Even this is a generous assessment. A lot of conservatives are still stuck at #2, and sizeable chunk at #1. What this means is that they're basically shut out of the conversation entirely. Which is too bad, because I'd actually be sort of interested to hear a conservative take on how to address global warming that accepts both its reality and the necessity of doing something about it. If we really are facing a global environmental catastrophe, what shape would a conservative solution take? I don't think anyone knows. Likewise, conservative reaction to wage stagnation and growing income inequality has gone down a similar road:
It doesn't exist.
It exists, but consumption inequality is what really matters.
??
Our current financial meltdown has pretty much wiped out #2 as a plausible explanation, since the stagnating middle class can no longer borrow to keep up their consumption. But what's #3? Will it be yet another attempt to deny that the problem even exists? Or some kind of interesting conservative take on what to do about it?
Global warming and skyrocketing income inequality are problems that didn't even exist in 1980, which means there is no "Reaganite" solution to appeal to. There might still be conservative takes on these things, but they won't do any good until conservatives actually accept that these are real problems that people genuinely care about. That day still seems pretty far off.





























It's not that they deny wage stagnation doesn't exist, they deny it's a problem.
Wages are set by the free market and that is the most perfect efficient way of distributing wealth. QED
1. It doesn't exist.
2. It exists, but consumption inequality is what really matters.
3. It's Clinton/Obama's fault and would go away if we lowered tax rates on the rich.
3. The people who earn stagnant wages should make less anyway. Their labor does not add enough value for the work they perform.
The reason there's no conservative conversation on these topics is that to admit that they exist, that they matter, and that the government must address them is to completely undermine core conservative beliefs.
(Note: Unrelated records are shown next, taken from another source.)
First-principles data

We ran r²SCAN+rVV10 shifted to the HSE06 gap on H6 N4 O4 Pd1 [P-1] and found that its direct absorption edge (α = 1 μm⁻¹) is 4.09 eV, its calculated absorption threshold measured from the band-gap energy is 0.31 eV, its direct absorption edge (α = 10 μm⁻¹) is 4.23 eV, its α at 589 nm (direct transitions only) is 0.00 per μm and its ideal solar cell efficiency for a 0.5 μm thick absorber with direct absorption only is 0.0 %.

When Zn3In2F8 [C2/m] is calculated with r²SCAN+rVV10 shifted to the HSE06 gap, the direct absorption edge (α = 1 μm⁻¹) is 3.74 eV, the calculated absorption threshold measured from the band-gap energy is 0.29 eV, the direct absorption edge (α = 10 μm⁻¹) is 4.07 eV, the α at 589 nm (direct transitions only) is 0.00 per μm and the ideal solar cell efficiency for a 0.5 μm thick absorber with direct absorption only is 0.4 %.

When Cl6 Mg1 Zn2 [Ibam] is calculated with r²SCAN+rVV10 shifted to the HSE06 gap, the direct absorption edge (α = 1 μm⁻¹) is 6.05 eV, the calculated absorption threshold measured from the band-gap energy is 0.04 eV, the direct absorption edge (α = 10 μm⁻¹) is 6.61 eV, the α at 589 nm (direct transitions only) is 0.00 per μm and the ideal solar cell efficiency for a 0.5 μm thick absorber with direct absorption only is 0.0 %.

We ran r²SCAN+rVV10 shifted to the HSE06 gap on C<sub>20</sub>H<sub>20</sub>O<sub>6</sub> [P-1] and found that its direct absorption edge (α = 1 μm⁻¹) is 4.64 eV, its calculated absorption threshold measured from the band-gap energy is 0.04 eV, its direct absorption edge (α = 10 μm⁻¹) is 4.83 eV, its α at 589 nm (direct transitions only) is 0.00 per μm and its ideal solar cell efficiency for a 0.5 μm thick absorber with direct absorption only is 0.0 %.

When H10 K4 Mg3 [I4/mmm] is calculated with r²SCAN shifted to the HSE06 gap, the direct absorption edge (α = 1 μm⁻¹) is 5.02 eV, the calculated absorption threshold measured from the band-gap energy is 0.90 eV, the direct absorption edge (α = 10 μm⁻¹) is 5.53 eV, the α at 589 nm (direct transitions only) is 0.00 per μm and the ideal solar cell efficiency for a 0.5 μm thick absorber with direct absorption only is 0.0 %.

When Au1 Cs1 H6 Si1 [P1] is calculated with r²SCAN shifted to the HSE06 gap, the direct absorption edge (α = 1 μm⁻¹) is 4.91 eV, the calculated absorption threshold measured from the band-gap energy is 0.07 eV, the direct absorption edge (α = 10 μm⁻¹) is 5.11 eV, the α at 589 nm (direct transitions only) is 0.00 per μm and the ideal solar cell efficiency for a 0.5 μm thick absorber with direct absorption only is 0.0 %.

We ran r²SCAN shifted to the HSE06 gap on BaGeSi3O9 [P-6c2] and found that its direct absorption edge (α = 1 μm⁻¹) is 7.36 eV, its calculated absorption threshold measured from the band-gap energy is 1.36 eV, its direct absorption edge (α = 10 μm⁻¹) is 7.90 eV, its α at 589 nm (direct transitions only) is 0.00 per μm and its ideal solar cell efficiency for a 0.5 μm thick absorber with direct absorption only is 0.0 %.

We ran r²SCAN shifted to the HSE06 gap on I3 Nd1 O9 [P2<sub>1</sub>/c] (remark: 4f levels left out) and found that its direct absorption edge (α = 1 μm⁻¹) is 4.94 eV, its calculated absorption threshold measured from the band-gap energy is 0.03 eV, its direct absorption edge (α = 10 μm⁻¹) is 5.18 eV, its α at 589 nm (direct transitions only) is 0.00 per μm and its ideal solar cell efficiency for a 0.5 μm thick absorber with direct absorption only is 0.0 %.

A conservative engaging in the way Kevin imagines is simply no longer a conservative. Acknowledge reality and you end up like John Cole - pretty much indistinguishable from one of the libs.
The South Park Underpants Gnomes had a three-phase business plan, consisting of:
1. Collect underpants
2. ?
3. Profit!
This can also sum up the philosophy of the conservatives during the Bush years. Just substitute anything for number one and skip to the result you want.
For example:
1. Start war with Iraq.
2. ?
3. Victory!
1. Cut taxes for the rich.
2. ?
3. Healthy economy!
You get the gist of it....
JK Galbraith long ago identified what the conervative response to income inequality is: it is a good thing. The poor and middle classes consume almost everything they earn leaving almost nothing for investment. It is only the rich who invest, and without invesment economic progress is unobtainable.
Now, beyond the practical limits of this argument, there is a serious political flaw in it. Basically, anyone advocating this policy is telling most voters that they are "whiners" if they complain about inequality. As we have seen, that doesn't work out that well electorally. So what to do? Well the only real option is to not talk about inequality and divert attention from economic matters by focusing on other things.
That's why Jesse Helms was such a hero. 'Don't develop policy of your own, just say no to theirs.'
I am having trouble finding ANY center-left blogs. It seems that most bloggers that were center left have drifted far too far to the left.
Kevin even wrote a post about his Political Animal blog doing this.
I know the Bush administration and the rest of the wing nuts can force people further to the left.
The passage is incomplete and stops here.